Having considered all possible sources of error in DMC calculations, we should also consider possible errors in the benchmark result of 14.5 kcal/mol. The potential energy surface produced within the SRP approach has allowed several experimental observables to be reproduced, which is certainly in favor of the benchmark value. Nevertheless, there is some uncertainty related to the fitting procedure. For example, in exploratory research investigating the influence of van der Waals interactions on reaction probabilities of H2 at metal surfaces, it has been found that certain experimental observables are equally well reproduced using the optPBE-vdW-DF functional, which, however, gives a significantly higher reaction barrier for the bridge-to-hollow dissociation of H2 on Cu(111) of Eb = 16.4 kcal/mol.[83] This functional, however, has not yet been as extensively tested on reactive and nonreactive scattering of H2 and D2 on Cu(111) as the reference functional cited above.[3,48,84] Therefore, for the time being, the SRP value of 14.5 kcal/mol should be considered the benchmark value.

Conclusion and Outlook

In conclusion, we have presented DMC calculations of the barrier-height of the bridge-to-hollow dissociation of H2 on Cu(111). The calculations are highly challenging, both in terms of the setup, and in the computational effort. We have presented a detailed discussion of the pseudopotentials used, the systematic sources of error and the choice of the geometries that should allow the most accurate possible prediction of the barrier height. Our single-determinant trial wave function based DMC barrier height lies within 1.6 kcal/mol from a semiempirical benchmark value that is fitted against experiments. This is within 1.6 times the statistical error bars of our final results. Further investigation of possible sources of errors strongly point toward a possible influence of residual locality errors and the influence of time-step errors, both of which may influence the result on the order of 1 kcal/mol, while at the same time fixed-node errors cannot be excluded. Other errors one should aim to reduce in future calculations are errors resulting from the finite number of twists.

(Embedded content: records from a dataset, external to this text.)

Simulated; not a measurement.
{"formula": "CsKZrS3", "space_group": "C2/c", "property": "point defect", "of": {"defect": "S vacancy", "site": ["S", "4e", 0, 0.792, 0.25]}, "method": {"name": "HSE06 supercell at one k-point, with the atoms held where r²SCAN+rVV10 left them after a search in PBEsol, and corrected for its size", "program": "VASP 6.6.1, with our DFT code for the band gap and the permittivities, and pydefect 0.10.1 for the correction", "known_error": "Seven anion vacancies' levels were 0.5 eV from measured ones on average."}, "notes": ["Charges from +2 to 0 were calculated, in a supercell of 48 atoms whose images lie 11.3 Å apart. There, at one mean-value k-point, away from Γ, VASP relaxed seven defect structures with PBEsol, and then, with r²SCAN+rVV10, the best at each charge that the defect held. A relaxation stops, often at its first step in the second functional, once it is predicted to gain under 4 meV more in the first or 8 meV in the second, and that gain is counted. One that runs out of steps may have up to 50 meV left. The size correction (after Kumagai and Oba) uses a static permittivity of 7.5 to 14.9 by axis. Of two sites it is on the one that is lowest at a charge of +2, by 0.40 eV in PBEsol. Its other charges were started only there, and on another site its levels may differ.", "Each charge's spin was chosen at a k-point that splits degenerate levels, and in PBEsol unless another came close there, so a higher one may be the true one.", "The remaining notes are on the crystal's structure and ground state.", "The gap in r²SCAN+rVV10 is typically 20 to 30% too narrow, by our tests."], "caution": "Some of these results are doubtful; see the notes after them.", "values": {"host_band_gap_eV": 3.0, "stable_charges": [2, 1, 0], "further_charges_may_be_stable": true, "transition_levels": [{"charges": "+2/+1", "above_valence_band_eV": 1.84, "below_conduction_band_eV": 1.16}, {"charges": "+1/0", "above_valence_band_eV": 2.48, "below_conduction_band_eV": 0.52}]}, "structure": {"cell": {"a": 7.427, "b": 14.812, "c": 6.937, "beta": 102.75}, "sites": [["Cs", "4e", 0, 0.2561, 0.25], ["K", "4e", 0, 0.5879, 0.25], ["Zr", "4e", 0, 0.9522, 0.25], ["S", "4e", 0, 0.792, 0.25], ["S", "8f", 0.2179, 0.0408, 0.5029]], "relaxed_in": "r²SCAN+rVV10", "starting_structure": "a calculated one from the Alexandria database"}, "ground_state": {"method": "r²SCAN+rVV10", "program": "our DFT code", "energy_above_hull_meV_per_atom": 22, "magnetic_order": "none"}, "notes_on_the_results": {"notes": ["VASP then ran HSE06 on three of the defect's structures and on the perfect cell, with the atoms held. Those are the states that were stable in r²SCAN or might become so, and the hybrid hasn't tested any other charge. The valence-band top is the perfect cell's highest level, moved by r²SCAN's step from its k-point to the true top, and the gap of 3.0 eV is HSE06's by our DFT code.", "As the Fermi level rises through the gap, the defect's charge goes from +2 to +1, then 0. (+2/+1) lies 1.84 eV above the valence-band top and 1.16 eV below the conduction-band bottom. (+1/0) lies 2.48 eV above the valence-band top and 0.52 eV below the conduction-band bottom. No negative state was found to be stable in the gap.", "Counting from the valence-band top, the study from r²SCAN+rVV10's energies, in the same gap, has (+2/+1) at 1.67 eV; (+1/0) at 2.35 eV.", "At a charge of +2, its nearest Zr (at first 2.37 Å away) moves about 0.35 Å outwards. At a charge of +1, with one unpaired electron and 81% of the atoms' spin on one Zr, its nearest Zr (at first 2.37 Å away) moves about 0.2 Å outwards. At a charge of 0, with two unpaired electrons and 50% of the atoms' spin on one Zr, its nearest Zr (at first 2.37 Å away) moves about 0.2 Å outwards.", "No run was made at a negative charge, since the search stops where PBEsol shows no level of the defect's own for more electrons, so such a state isn't ruled out.", "HSE06 often makes so wide a gap too narrow, by a few tenths of an eV or, in the widest, by over 2 eV, so levels may lie further from one edge or both than is given, and one just inside the true gap may be missed."]}, "run_times": {"this_property": ["Our DFT code, r²SCAN single point, 2 runs (12 atoms): 10 s (24 k-points) and 27 s (120 k-points) on 4 vCPUs (Intel Xeon).", "Our DFT code, r²SCAN single point with band energies (12 atoms, 24 k-points, bands at 82 k-points): 7 s on 16 vCPUs (AMD EPYC).", "Our DFT code, r²SCAN single point with band energies, 2 runs (12 atoms): 17 s (60 k-points, bands at 4 k-points) and 24 s (24 k-points, bands at 40 k-points) on 4 vCPUs (Intel Xeon).", "Our DFT code, HSE06 single point with band energies (12 atoms, 24 k-points, bands at 2 k-points): 57 s on 16 vCPUs (AMD EPYC).", "Our DFT code, r²SCAN DFPT Γ-point phonons, permittivity and Born charges with their ground state (12 atoms, 45 k-points, further k-points of its own for the field's response): 44 s on 16 vCPUs (AMD EPYC).", "pydefect, finite-size charge corrections, 9 runs: 1 to 3 s each on 4 vCPUs (AMD EPYC), summing to 20 s.", "Its runs, timed or not, include those on the perfect crystal, and the semilocal search for the defect's structures."]}}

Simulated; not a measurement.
{"formula": "BiSnBS4", "space_group": "P2_1", "property": "point defect", "of": {"defect": "In on Sn's site"}, "method": {"name": "DD-RSH-CAM supercell at one k-point, with the atoms held where r²SCAN+rVV10 left them after a search in PBEsol, and corrected for its size", "program": "VASP 6.6.1, with our DFT code for the band gap and the permittivities, and pydefect 0.10.1 for the correction", "known_error": "Seventeen donors' levels were 0.19 eV from measured ones on average, but the six deeper than 0.1 eV were 0.4 off and the worst 1.7."}, "notes": ["Charges from +1 to −1 were calculated, in a supercell of 56 atoms whose images lie 11.2 Å apart. There, at one mean-value k-point, away from Γ, VASP relaxed ten defect structures with PBEsol, and then, with r²SCAN+rVV10, the best at each charge that the defect held. A relaxation stops, often at its first step in the second functional, once it is predicted to gain under 4 meV more in the first or 8 meV in the second, and that gain is counted. One that runs out of steps may have up to 50 meV left. The size correction (after Kumagai and Oba) uses a static permittivity of 11 to 56 by axis.", "VASP then ran DD-RSH-CAM on four of the defect's structures and on the perfect cell, with the atoms held. Those are the states that were stable in r²SCAN or might become so, and the hybrid hasn't tested any other charge. The valence-band top is the perfect cell's highest level, moved by r²SCAN's step from its k-point to the true top, and the gap of 2.2 eV is DD-RSH-CAM's by our DFT code. These values leave out spin–orbit coupling, which narrows the ground state's gap by 0.18 eV. DD-RSH-CAM's share of exact exchange falls from 100% at short range to 13% at long range, which is the inverse of the crystal's electronic permittivity, and is half way between at 0.4 Å.", "Only the nearest neighbours are listed, so longer bonds may be left out.", "The remaining notes are on the crystal's structure and ground state.", "Without spin–orbit coupling, the gap in r²SCAN+rVV10 of a compound of Pb, Bi or Po can be far wider than the real one, as it is in PbTe and Bi₂Te₃.", "With spin–orbit coupling a gap in r²SCAN+rVV10 is usually too narrow, so it needn't be nearer the real one than the gap without."], "caution": "Some of these results are doubtful; see the notes after them.", "values": {"host_band_gap_eV": 2.23, "stable_charges": [1, -1], "further_charges_may_be_stable": true, "transition_levels": [{"charges": "+1/-1", "above_valence_band_eV": 1.12, "below_conduction_band_eV": 1.11}]}, "structure": {"cell": {"a": 5.979, "b": 6.267, "c": 9.124, "beta": 107.63}, "sites": [["Bi", "2a", 0.1919, 0, 0.355], ["Sn", "2a", 0.2301, 0.0724, 0.9426], ["B", "2a", 0.3468, 0.4963, 0.3032], ["S", "2a", 0.0651, 0.4929, 0.3398], ["S", "2a", 0.0967, 0.4801, 0.9218], ["S", "2a", 0.4931, 0.251, 0.2826], ["S", "2a", 0.5035, 0.7403, 0.2988]], "relaxed_in": "r²SCAN+rVV10", "starting_structure": "a guess, made by putting other elements into another crystal's structure, and relaxing or resizing it with learned potentials"}, "ground_state": {"method": "r²SCAN+rVV10", "program": "our DFT code", "energy_above_hull_meV_per_atom": 0, "magnetic_order": "none"}, "notes_on_the_results": {"notes": ["As the Fermi level rises through the gap, the defect's charge goes from +1 to −1. (+1/−1) lies 1.12 eV above the valence-band top and 1.11 eV below the conduction-band bottom. It takes more than one electron at once, but there the charge 0 lies 0.09 eV higher, so near that a negative U isn't shown.", "Counting from the valence-band top, the study from r²SCAN+rVV10's energies, in HSE06's gap of 2.1 eV, has (+1/−1) at 0.96 eV. That puts (+1/−1) 1.09 eV below HSE06's conduction-band bottom.", "At a charge of −1, it has 6 S at 2.87 to 3.36 Å, where Sn had 5 S at 2.67 to 3.26 Å, and lies 0.3 Å off the site. At a charge of +1, it has 5 S at 2.53 to 2.84 Å, where Sn had 4 S at 2.67 to 3.22 Å, and lies 0.6 Å off the site, and one S atom has moved 0.9 Å towards the defect's site.", "At a charge of +1 at least one starting structure didn't settle, or rearranged the whole cell, and is left out."]}, "run_times": {"this_property": ["Our DFT code, r²SCAN DFPT permittivity and Born charges with their ground state (14 atoms, 60 k-points, further k-points of its own for the field's response): 46 s on 16 vCPUs (AMD EPYC).", "Our DFT code, RPA@r²SCAN dielectric matrix at one q-point with its ground state (14 atoms, 2 k-points, 1,359 empty bands, 150 eV screening cutoff): 47 s on 16 vCPUs (Intel Xeon).", "Our DFT code, DD-RSH-CAM single point (14 atoms, 30 k-points): 75 s on 16 vCPUs (AMD EPYC).", "Our DFT code, DD-RSH-CAM's screened stand-in single point with band energies (14 atoms, 30 k-points, bands at 5 k-points): 1.8 min on 16 vCPUs (AMD EPYC).", "Our DFT code, r²SCAN single point, 2 runs (14 atoms): 10 s (30 k-points) and 26 s (120 k-points) on 4 vCPUs (AMD EPYC).", "Our DFT code, r²SCAN single point with band energies (14 atoms, 30 k-points, bands at 100 k-points): 16 s on 16 vCPUs (AMD EPYC).", "Our DFT code, r²SCAN single point with band energies, 2 runs (14 atoms, 30 k-points): 22 s (bands at 35 k-points) and 26 s (bands at 40 k-points) on 4 vCPUs (AMD EPYC).", "Our DFT code, HSE06 single point with band energies (14 atoms, 30 k-points, bands at 5 k-points): 88 s on 16 vCPUs (AMD EPYC).", "Our DFT code, r²SCAN single point with band energies (14 atoms, 60 k-points, bands at 4 k-points): 20 s on 4 vCPUs (AMD EPYC).", "Our DFT code, r²SCAN DFPT Γ-point phonons, permittivity and Born charges with their ground state (14 atoms, 60 k-points, further k-points of its own for the field's response): 61 s on 16 vCPUs (AMD EPYC).", "Our DFT code, r²SCAN DFPT Γ-point phonons with their ground state (14 atoms, 200 k-points): 87 s on 16 vCPUs (AMD EPYC).", "pydefect, finite-size charge corrections, 17 runs: 2 to 4 s each on 4 vCPUs (AMD EPYC), summing to 40 s.", "Its runs, timed or not, include those on the perfect crystal, and the semilocal search for the defect's structures."]}}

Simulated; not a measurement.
{"formula": "Ce2C2Cl", "space_group": "C2/c", "property": "electric field gradients and quadrupole couplings", "method": {"name": "r²SCAN", "program": "dft", "known_error": "In our tests on 74 crystals, none a known magnet or with a U, 83 quadrupole couplings lay typically 10% from the measured ones, but small ones can be far off, and in four salts with nearly degenerate d orbitals Fe's Mössbauer splittings were mostly 1.6 to 3 times too large."}, "notes": ["The gradients are for atoms at rest. Vzz is the tensor's principal value of largest size. A coupling is the size of eQVzz/h, for the isotope's tabulated quadrupole moment Q (Stone, IAEA, INDC(NDS)-0833, 2021).", "Spin–orbit coupling is left out, which can move the gradients at and beside Ce. In our tests it moved some heavy elements' by next to nothing, and Bi's in Bi₂Se₃ by over half.", "The remaining notes are on the crystal's structure and ground state.", "r²SCAN leaves the 4f electron of trivalent Ce at the Fermi level, which can make an insulator a metal. A partly filled 4f shell has several states in r²SCAN, and a calculation can end in one that is up to 0.1 eV per atom above the lowest.", "r²SCAN can give a metal moments that are too large, or that the real one lacks, and can choose the wrong order."], "caution": "Some of these results are doubtful; see the notes after them.", "structure": {"cell": {"a": 14.646, "b": 4.14, "c": 6.605, "beta": 100.94}, "sites": [["Ce", "8f", 0.1504, 0.1921, 0.1502], ["C", "8f", 0.2217, 0.3677, 0.5279], ["Cl", "4e", 0, 0.7063, 0.25]], "relaxed_in": "r²SCAN", "starting_structure": "a calculated one from the Materials Project"}, "values": {"sites": {"Ce": {"Vzz_1e21_V_per_m2": null}, "C": {"Vzz_1e21_V_per_m2": -3.04, "asymmetry": 0.62}, "Cl": {"Vzz_1e21_V_per_m2": -1.37, "asymmetry": 0.13, "Vzz_axis": "at 56° to its shortest bond (to Ce)", "isotope": "35Cl", "quadrupole_coupling_size_MHz": 2.7, "highest_NQR_line_MHz": 1.35}}}, "ground_state": {"method": "r²SCAN", "program": "dft", "energy_above_hull_meV_per_atom": 0, "magnetic_order": "antiferromagnetic"}, "notes_on_the_results": {"notes": ["In 10²¹ V/m², Vzz comes out as −8.16 (asymmetry 0.46) at Ce. That isn't given as a value, since the f shell may be partly filled, and this calculation can't be relied on for which of its orbitals are filled.", "By Löwdin's projections, Cl's p orbital along the axis of Vzz holds 1.83 electrons, and the two across it 1.80 each on average. These counts move charge from anions to cations, so they compare only between sites with like neighbours, and to about 0.03 electron. In our tests an imbalance of under 0.2 electron followed the gradient poorly.", "At C, a coarser mesh of k-points may change the gradient by up to a quarter, or by 0.04 × 10²¹ V/m² where it is small.", "The gradients are those of the magnetic state, whose order, uneven filling of the orbitals or slight distortion can give a site a gradient or an asymmetry that the structure's symmetry forbids. Where it makes a site's atoms differ, the largest is given. Vzz runs from −8.16 to −7.65 at Ce. An NQR line leaves out the hyperfine field of that order, which would split it.", "The remaining notes are on the crystal's structure and ground state.", "One compound that might be among its lowest competing phases, Ce₁₈C₁₈Cl₁₁ (from the Materials Project, space group P-1, with 47 atoms in its primitive cell), went uncalculated, so the energy above the hull may be too low."]}, "run_times": {"this_property": ["r²SCAN single point with electric field gradients, with its SCF unconverged (20 atoms, 490 k-points, spin-polarised): 10 min on 16 vCPUs (AMD EPYC).", "r²SCAN single point with electric field gradients (20 atoms, 490 k-points, spin-polarised): 17 min on 32 vCPUs (AMD EPYC).", "r²SCAN single point with electric field gradients (20 atoms, 240 k-points, spin-polarised): 17 min on 16 vCPUs (AMD EPYC).", "r²SCAN single point (20 atoms, 280 k-points, spin-polarised): 18 min on 16 vCPUs (AMD EPYC).", "Together these used 21 vCPU-hours."]}}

The calculations presented here thus clearly show the future potential, but also the present weaknesses of DMC for describing molecular reactions on transition metal surfaces. In view of the computational restrictions we already faced in this study, it is a pressing question of how we can improve on these results in the future and whether QMC may indeed offer a route to chemically accurate ab initio benchmarks for molecule–metal surface reactions in the not too distant future. While the ever increasing computational power will trivially solve the computational restrictions leading to time-step errors (DMC scales linearly with the inverse time step) and finite-size errors, more computational power alone will not reduce the possible influence of the locality approximation. On the whole, the sources of error discussed (locality error, finite-size error, and time-step error) may be addressed by combining embedding methods with QMC methods. This will allow the number of layers included in the calculation to be reduced, thus limiting the influence of locality errors of (large-core) PPs used in those remote layers and at the same time the computational cost. Replacing the fourth layer only by an embedding potential would already reduce the computational cost by more than a factor of 2, thus allowing for smaller time steps and more extensive twist averaging. By combining these two state-of-the-art methods, we can thus expect to push the limit of achievable accuracy toward the chemical accuracy needed for accurate first-principle calculations and predictions of catalytic reactions and rates. A combination of embedding theory with quantum Monte Carlo methods might thereby bypass important computational restrictions (very limited cluster size, basis set superposition errors, etc.) faced in standard embedded quantum chemistry approaches. Our results, which already bring QMC within close reach of chemical accuracy and which clearly point to the current deficiencies of the approach, provide an important milestone on the way to this goal and suggest a roadmap to achieve it.